§ **Action item**: According to the documentation of the cell properties, what trajectory length does a cell have if it is the root of the tree?

§ **Exercise passage**:

Returns:float – The fitness score of the cell.
is_goal

Whether or not the current cell is a goal state.

Returns:bool – Is the current cell a goal.
is_root

Checks if the cell is the root of the tree (trajectory length is 0).

Returns:bool – Whether the cell is root or not
is_terminal

Whether or not the current cell is a terminal state.

Returns:bool – Is the current cell terminal.
reward

The reward obtained in the current cell.

Returns:float – The reward.
score

The score obtained in the current cell.

Returns:float – The score.
score_weight

A heuristic function basedon the cell’s score, and other values, to bias the rollouts towards high-scoring areas.

Returns:float – The cell’s score_weight
step

How many steps led to the current cell.

Returns:int – Length of the trajectory.
times_chosen

How many times the current cell has been chosen to start a rollout.

Returns:int – Number of times chosen.
times_chosen_since_improved

How many times the current cell has been chosen to start a rollout since the last time the cell was updated with an improved score or trajectory.

Returns:int – Number of times chosen since last improved.
times_chosen_since_improved_subscore

A function of times_chosen_since_improved that is used in calculating the cell’s times_chosen_since_improved_subscore score.

Returns:float – The times_chosen_since_improved_subscore
times_chosen_subscore

A function of times_chosen that is used in calculating the cell’s times_chosen_subscore score.

Returns:float – The times_chosen_subscore
times_visited

How many times the current cell has been visited during all rollouts.

Returns:int – Number of times visited.
times_visited_subscore

A function of _times_visited that is used in calculating the cell’s times_visited_subscore score.

Returns:float – The times_visited_subscore
value_approx

The approximate value of the current cell, based on backpropigation of previous rollouts.

Returns:float – The value approximation.

§ **Dataset records**:
Relaxed structures: Mg2VO4

In Mg2VO4, one O atom in 16 was replaced by C or Br. All runs used one cell of 28 atoms, in which the atoms and the lattice relaxed.

C substituting for O in Mg2VO4 (Fd-3m), 1 in 16, spin-polarized, relaxed in PBEsol:
28
Lattice="2.9512 2.9512 -4.1736 2.9485 2.9633 4.1803 5.8898 -5.9046 -0.0104" pbc="T T T"
Mg 5.916 -1.49 -3.142
O 4.434 -0.054 -3.106
Mg 7.353 -2.977 -1.079
O 2.999 -1.489 -1.076
O 8.782 -1.481 -1.057
O 2.959 1.449 -1.056
Mg 4.426 2.972 -1.065
Mg 4.432 -2.973 -1.044
O 5.884 -1.447 -1.037
O 5.908 1.42 -1.034
V 5.886 -5.828 0.041
V 5.9 -0.014 -0.012
O 7.335 -2.928 0.989
Mg 2.911 -1.472 1.018
O 4.464 -0.024 1.008
O 7.333 0.003 1.014
O 4.434 2.901 1.013
O 4.436 -2.936 1.061
Mg 8.875 -1.488 1.05
O 1.535 -0.004 1.083
O 10.239 0.016 1.077
Mg 2.925 1.471 1.058
V 5.925 -2.964 2.094
V 5.874 2.955 2.069
O 5.883 -1.472 3.119
O 8.824 -1.399 3.078
Mg 4.415 0.019 3.135
C 2.955 1.653 3.258

C substituting for O in Mg2VO4 (Fd-3m), 1 in 16, spin-polarized, relaxed in r2SCAN:
28
Lattice="2.967 2.967 -4.196 2.9571 2.9726 4.1929 5.8497 -5.8653 -0.011" pbc="T T T"
Mg 5.915 -1.435 -3.174
O 4.445 -0.02 -3.136
Mg 7.334 -2.939 -1.088
O 2.982 -1.483 -1.067
Mg 4.421 2.993 -1.078
Mg 4.398 -2.952 -1.028
O 5.863 -1.388 -1.031
O 8.736 -1.44 -1.044
O 5.913 1.433 -1.029
O 2.988 1.47 -1.043
V 5.836 -5.792 0.031
V 5.889 0.021 -0.016
O 7.317 -2.859 0.963
Mg 2.895 -1.473 1.006
Mg 8.86 -1.446 1.047
O 4.479 -0.001 0.998
O 7.298 0.047 0.998
Mg 2.919 1.491 1.047
O 4.436 2.895 0.988
O 4.41 -2.918 1.055
O 1.534 0.009 1.091
O 10.217 0.063 1.085
V 5.932 -2.956 2.104
V 5.863 2.998 2.069
O 5.876 -1.432 3.142
O 8.811 -1.343 3.073
Mg 4.428 0.049 3.166
C 2.938 1.671 3.259

C substituting for O in Mg2VO4 (Fd-3m), 1 in 16, spin-polarized, relaxed in HSE06:
28
Lattice="2.964 2.964 -4.1917 2.9562 2.9693 4.1899 5.8485 -5.8617 -0.0093" pbc="T T T"
Mg 5.917 -1.433 -3.174
Mg 7.333 -2.941 -1.086
Mg 4.415 2.993 -1.076
Mg 4.394 -2.955 -1.021
O 5.859 -1.372 -1.018
O 8.737 -1.432 -1.047
O 5.91 1.418 -1.016
O 2.987 1.458 -1.049
V 5.839 -5.794 0.032
V 5.885 0.021 -0.016
O 7.308 -2.861 0.973
Mg 2.885 -1.474 0.998
O 4.491 -0.001 0.99
O 7.275 0.045 0.984
Mg 2.914 1.492 1.046
O 4.439 2.889 0.99
O 4.407 -2.913 1.056
Mg 8.864 -1.449 1.052
O 1.541 0.01 1.097
O 10.212 0.063 1.086
O 7.396 2.945 1.057
V 5.921 -2.951 2.101
V 5.862 2.989 2.067
O 5.872 -1.435 3.137
O 8.806 -1.343 3.074
O 5.937 1.486 3.121
Mg 4.434 0.047 3.168
C 2.946 1.683 3.273

Br substituting for O in Mg2VO4 (Fd-3m), 1 in 16, spin-polarized, relaxed in PBEsol:
28
Lattice="3.0192 3.0192 -4.2698 3.0084 3.0455 4.2807 5.9048 -5.9434 -0.0273" pbc="T T T"
O 7.281 -2.9 -3.088
O 5.926 -4.255 -1.171
O 5.989 1.481 -1.189
Mg 7.383 -2.85 -1.064
O 5.888 -1.392 -1.09
O 2.977 1.445 -1.143
Mg 4.41 2.875 -1.094
O 8.923 -1.478 -1.007
V 5.936 0.045 -0.041
V 5.748 -5.127 0.439
Mg 2.718 -1.388 0.94
Mg 3.014 1.478 0.882
O 4.795 -3.357 1.016
O 7.508 -2.893 0.995
O 4.433 -0.076 1.012
O 7.373 0.103 1.017
O 4.517 2.92 0.989
O 7.514 3.033 1.011
Mg 8.998 -1.431 1.081
Mg 8.907 1.579 1.083
O 1.487 0.202 1.194
V 5.982 2.991 2.075
V 6.132 -3.017 2.203
Mg 4.572 -0.215 3.081
Mg 7.449 0.121 3.145
O 5.975 1.494 3.188
O 6.079 -1.479 3.253
Br 3.022 1.786 3.4

Br substituting for O in Mg2VO4 (Fd-3m), 1 in 16, spin-polarized, relaxed in r2SCAN:
28
Lattice="3.0326 3.0326 -4.2888 3.0205 3.0626 4.3014 5.8559 -5.8999 -0.0311" pbc="T T T"
O 7.237 -2.857 -3.094
O 5.892 -4.202 -1.191
O 6.017 1.522 -1.197
Mg 7.333 -2.799 -1.083
O 5.842 -1.352 -1.114
O 3.015 1.442 -1.137
Mg 4.434 2.881 -1.11
O 8.877 -1.411 -1.028
V 5.934 0.072 -0.042
V 5.712 -5.115 0.422
Mg 3.025 1.471 0.884
O 4.723 -3.267 1.029
O 7.45 -2.838 0.991
Mg 2.758 -1.389 0.968
O 4.434 -0.061 1.042
O 7.363 0.174 1.041
O 4.546 2.924 0.994
O 7.511 3.098 1.019
Mg 8.957 -1.355 1.087
Mg 8.889 1.629 1.095
O 1.518 0.188 1.206
V 5.989 3.03 2.088
V 6.072 -2.961 2.2
Mg 4.559 -0.18 3.097
Mg 7.437 0.177 3.149
O 5.959 1.547 3.213
O 6.061 -1.445 3.265
Br 3.003 1.792 3.391

Br substituting for O in Mg2VO4 (Fd-3m), 1 in 16, spin-polarized, relaxed in HSE06:
28
Lattice="3.0226 3.0226 -4.2746 3.0127 3.0585 4.293 5.8896 -5.937 -0.0335" pbc="T T T"
O 7.247 -2.885 -3.087
O 5.906 -4.226 -1.191
O 6.008 1.496 -1.183
Mg 7.339 -2.82 -1.079
O 5.858 -1.371 -1.102
O 3.019 1.408 -1.144
Mg 4.427 2.866 -1.109
O 8.912 -1.449 -1.031
V 5.935 0.049 -0.043
V 5.75 -5.166 0.413
Mg 3.019 1.458 0.882
O 7.473 -2.887 1.003
Mg 2.748 -1.392 0.959
O 4.443 -0.07 1.032
O 7.356 0.14 1.026
O 4.553 2.909 1.002
O 7.504 3.062 1.032
O 4.767 -3.281 1.05
Mg 8.983 -1.393 1.093
Mg 8.893 1.593 1.098
O 1.528 0.175 1.204
V 5.983 3.009 2.084
V 6.099 -2.982 2.204
Mg 4.561 -0.206 3.08
Mg 7.449 0.149 3.14
O 6.061 -1.472 3.245
O 5.974 1.532 3.196
Br 3.019 1.774 3.389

§ **Output of the exercise**: 0